The plaintiffs claimed that the developer was a “single purpose development company”, being a corporation incorporated solely for the development of this one condominium. All of the units in the condominium had been sold except for one. The developer also held vendor take-back mortgages on two of the sold units.
The plaintiff unit owners applied to the court for an order preventing the developer from transferring or mortgaging the one remaining unit that it owned and from transferring the two vendor take-back mortgages. “The plaintiffs claimed that such relief is justified because the unsold unit and the mortgages are believed to be the only assets available to satisfy any judgment obtained by the plaintiffs”.
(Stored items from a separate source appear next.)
With DFT (PBEsol), we obtain for Y7Ir2Te2 (space group Imm2, no. 44) (+1.5% biaxial strain parallel to (010), zero out-of-plane strain) a D(E) averaged from about 0.4 eV below to about 0.4 eV above EF of 0.828 states/eV per atom, an elastic strain energy of 5.344 meV per atom and an average in-plane stress (tensile positive) of 2.297 GPa.

With DFT (r2SCAN), we obtain for Ta5Nb5Mn2 (space group Pmm2) (Pmm2 order with 41% unlike pairs) a D(E) averaged from about 0.4 eV below to about 0.4 eV above EF of 0.978 states/eV per atom and a total energy with respect to the Pmmm-ordered phase of -2.842 meV per atom.

Calculations on VNi3Se4 (space group P-42m) with DFT (r2SCAN) yield a D(E) averaged from about 0.4 eV below to about 0.4 eV above EF of 0.864 states/eV per atom and a total energy with respect to the P-43m-ordered phase of 99.42 meV per atom.

With hybrid DFT (HSE06), we obtain for Hf8NiAu3 (space group P4/mmm, no. 123) a D(E) averaged from about 0.4 eV below to about 0.4 eV above EF of 0.367 states/eV per atom.

With DFT (r2SCAN), we obtain for CuSnSiP3 (space group Cm, no. 8) a D(E) averaged from about 0.4 eV below to about 0.4 eV above EF of 0.130 states/eV per atom.

Calculations on ordered Ta0.5Nb0.5B2 (space group Immm, no. 71) with HSEsol+SOC yield a D(E) averaged from about 0.4 eV below to about 0.4 eV above EF of 0.268 states/eV per atom.

Calculations on WVSTe3 (space group P3m1, no. 156) with TASK yield a D(E) averaged from about 0.4 eV below to about 0.4 eV above EF of 0.230 states/eV per atom, a spin polarization ratio near the Fermi energy of 48.92 % and a largest local spin magnetic moment μ_spin of 1.512 μ_B.

With vdW-DF, we obtain for CoNi3Si8 (space group Cmmm) (+2.25% biaxial strain in the (010) plane) a D(E) averaged from about 0.4 eV below to about 0.4 eV above EF of 0.260 states/eV per atom, an elastic strain energy of 6.194 meV per atom and an average in-plane stress (tensile positive) of 3.158 GPa.

When unstrained Mn3Pt (cubic, Pm-3m) is measured, the ordered moment is 3 μB (for Mn, 77 K). With DFT (PBEsol), we obtain for Mn3Pt (space group P-4m2, no. 115) (+4.5% biaxial strain parallel to (100), zero out-of-plane strain) a D(E) averaged from about 0.4 eV below to about 0.4 eV above EF of 0.955 states/eV per atom, a largest local spin magnetic moment μ_spin of 3.143 μ_B, an elastic strain energy of 31.13 meV per atom and an average in-plane stress (tensile positive) of 8.906 GPa.

Calculations on SrLa3Mg4 (space group Cmmm, no. 65) with v2-sregTM yield a D(E) averaged from about 0.4 eV below to about 0.4 eV above EF of 1.057 states/eV per atom.

With vdW-DF3-opt1, we obtain for Ni5Cu4Bi2Sb (space group P3m1, no. 156) (at the lattice parameters of Ni5Cu4Sn2Sb) a D(E) averaged from about 0.4 eV below to about 0.4 eV above EF of 0.499 states/eV per atom.

Calculations on orthorhombic dinickel silicide (-2.25% biaxial strain parallel to (100), zero out-of-plane strain) with mBEEF yield a D(E) averaged from about 0.4 eV below to about 0.4 eV above EF of 0.362 states/eV per atom.

Calculations on NiTi (space group P31m, no. 157) (-1% uniaxial strain parallel to [0001]) with DFT (r2SCAN) (remark: doubtful: the average over energy may be far from the value at the Fermi level itself, and can even change the other way) yield a D(E) averaged from about 0.4 eV below to about 0.4 eV above EF of 0.930 states/eV per atom.

Calculations on Zr2CrWTa4C8 (space group P-1, no. 2) (biaxially strained by +1.5% in the (001) plane) with OFR2 yield a D(E) averaged from about 0.4 eV below to about 0.4 eV above EF of 0.338 states/eV per atom, a spin polarization ratio near the Fermi energy of 0.66 % and a largest local spin magnetic moment μ_spin of 2.392 μ_B.

Calculations on HfCuPb (space group Pnma, no. 62) (biaxially strained by +2% in the (100) plane) with DFT (r2SCAN) yield a D(E) averaged from about 0.4 eV below to about 0.4 eV above EF of 0.492 states/eV per atom, an elastic strain energy of 6.603 meV per atom and an average in-plane stress (tensile positive) of 2.787 GPa.

Calculations on Ti2CrPt9 (space group P4/mmm, no. 123) (biaxially strained by -2% in the (110) plane) with DFT (PBEsol) yield a D(E) averaged from about 0.4 eV below to about 0.4 eV above EF of 0.687 states/eV per atom, a spin polarization ratio near the Fermi energy of 44.81 %, a largest local spin magnetic moment μ_spin of 2.975 μ_B, an elastic strain energy of 18.02 meV per atom and an average in-plane stress (tensile positive) of -9.771 GPa.

With DFT (r2SCAN), we obtain for Ag7AuCd2Sb (space group Cm, no. 8) (at the lattice parameters of Ag7AuGa2Sb) a D(E) averaged from about 0.4 eV below to about 0.4 eV above EF of 0.249 states/eV per atom.

Calculations on Zn5Ir6Al (space group Immm, no. 71) with vdW-DF-cx yield a D(E) averaged from about 0.4 eV below to about 0.4 eV above EF of 0.718 states/eV per atom.

Calculations on LaMnSiN (space group P4/nmm, no. 129) (spins antiparallel between neighbouring (110) planes) with HSE12 yield a D(E) averaged from about 0.4 eV below to about 0.4 eV above EF of 0.171 states/eV per atom and a largest local spin magnetic moment μ_spin of 3.369 μ_B.

With BEEF-vdW, we obtain for TaNbRu3 (space group I4mm, no. 107) a D(E) averaged from about 0.4 eV below to about 0.4 eV above EF of 0.723 states/eV per atom.

Experimentally, MnB2 (P6/mmm) has an ordered moment of 2.6 μB (for Mn, by neutron diffraction). Calculations on manganese diboride (space group P6/mmm, no. 191) with WC yield a D(E) averaged from about 0.4 eV below to about 0.4 eV above EF of 0.272 states/eV per atom, a largest local spin magnetic moment μ_spin of 2.144 μ_B, a magnetocrystalline anisotropy energy (positive for an easy axis) of -0.025 meV per atom, a MAE per unit volume (positive for easy-axis anisotropy) of -0.538 MJ/m³ and an orbital part of the moment on the most strongly magnetic element of 0.012 μ_B.

Calculations on CaMg3Hf4Co6 (space group Pm, no. 6) with DFT (PBEsol) (remark: doubtful: the average over energy may be far from the value at the Fermi level itself, and can even change the other way) yield a D(E) averaged from about 0.4 eV below to about 0.4 eV above EF of 0.741 states/eV per atom.

Calculations on Pd3InSn2 (space group P6/mmm, no. 191) (P6/mmm-ordered, unlike-pair fraction 60%) with DFT (PBEsol) yield a D(E) averaged from about 0.4 eV below to about 0.4 eV above EF of 0.360 states/eV per atom.

Calculations on Rh2Co8Ni (space group C2/m, no. 12) with DFT (PBEsol) yield a D(E) averaged from about 0.4 eV below to about 0.4 eV above EF of 1.254 states/eV per atom, a spin polarization ratio near the Fermi energy of -41.16 % and a largest local spin magnetic moment μ_spin of 1.759 μ_B.

With AM05, we obtain for Ta3Ge (space group I-4, no. 82) (at the lattice parameters of Ta3Si) a D(E) averaged from about 0.4 eV below to about 0.4 eV above EF of 0.650 states/eV per atom.

With rev-vdW-DF2, we obtain for VZrPt2S8 (space group P3m1, no. 156) a D(E) averaged from about 0.4 eV below to about 0.4 eV above EF of 0.309 states/eV per atom, a spin polarization ratio near the Fermi energy of 59.82 % and a largest local spin magnetic moment μ_spin of 1.204 μ_B.

With DFT (PBEsol), we obtain for La9Rh2Sn3 (space group P-3m1, no. 164) a D(E) averaged from about 0.4 eV below to about 0.4 eV above EF of 0.894 states/eV per atom.

Calculations on RhMnNi2Se8 (space group C2/m, no. 12) (pressure: 2 GPa) with hybrid DFT (HSE06) (remark: not the ground state) yield a D(E) averaged from about 0.4 eV below to about 0.4 eV above EF of 0.251 states/eV per atom, a spin polarization ratio near the Fermi energy of 37.13 % and a largest local spin magnetic moment μ_spin of 3.642 μ_B.

Calculations on Nb5CrN6 (space group C2/m, no. 12) with DFT (PBEsol) (remark: not the ground state) yield a D(E) averaged from about 0.4 eV below to about 0.4 eV above EF of 0.505 states/eV per atom, a spin polarization ratio near the Fermi energy of 15.41 % and a largest local spin magnetic moment μ_spin of 2.199 μ_B.

Calculations on Sn4Si7C (space group Pm, no. 6) (biaxially strained by -1% in the (010) plane) with DFT (PBEsol) yield a D(E) averaged from about 0.4 eV below to about 0.4 eV above EF of 0.159 states/eV per atom, an elastic strain energy of 2.027 meV per atom and an average in-plane stress (tensile positive) of -1.442 GPa.

With r2SCAN+rVV10, we obtain for Ti8Fe6IrPt (space group I4/mmm) (-2% biaxial strain in the (110) plane) a D(E) averaged from about 0.4 eV below to about 0.4 eV above EF of 0.758 states/eV per atom.

With DFT (PBEsol), we obtain for ordered TaPtGe0.5Si0.5 (space group Pmc21, no. 26) (at the lattice parameters of Ta2Ni2GeSi) a D(E) averaged from about 0.4 eV below to about 0.4 eV above EF of 0.475 states/eV per atom.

The unit owners’ application was unsuccessful, as the plaintiffs did not provide any strong evidence that the developer was disposing of its assets other than in the ordinary course of its business. The plaintiffs also failed to show that they would suffer irreparable harm if the order was not granted. In coming to this conclusion the court quoted from a Supreme Court of Canada decision, RJR-Macdonald Inc. v. Canada, which stated that “the fact that one party may be impecunious does not automatically determine the application in favour of the other party who will not ultimately be able to collect damages.”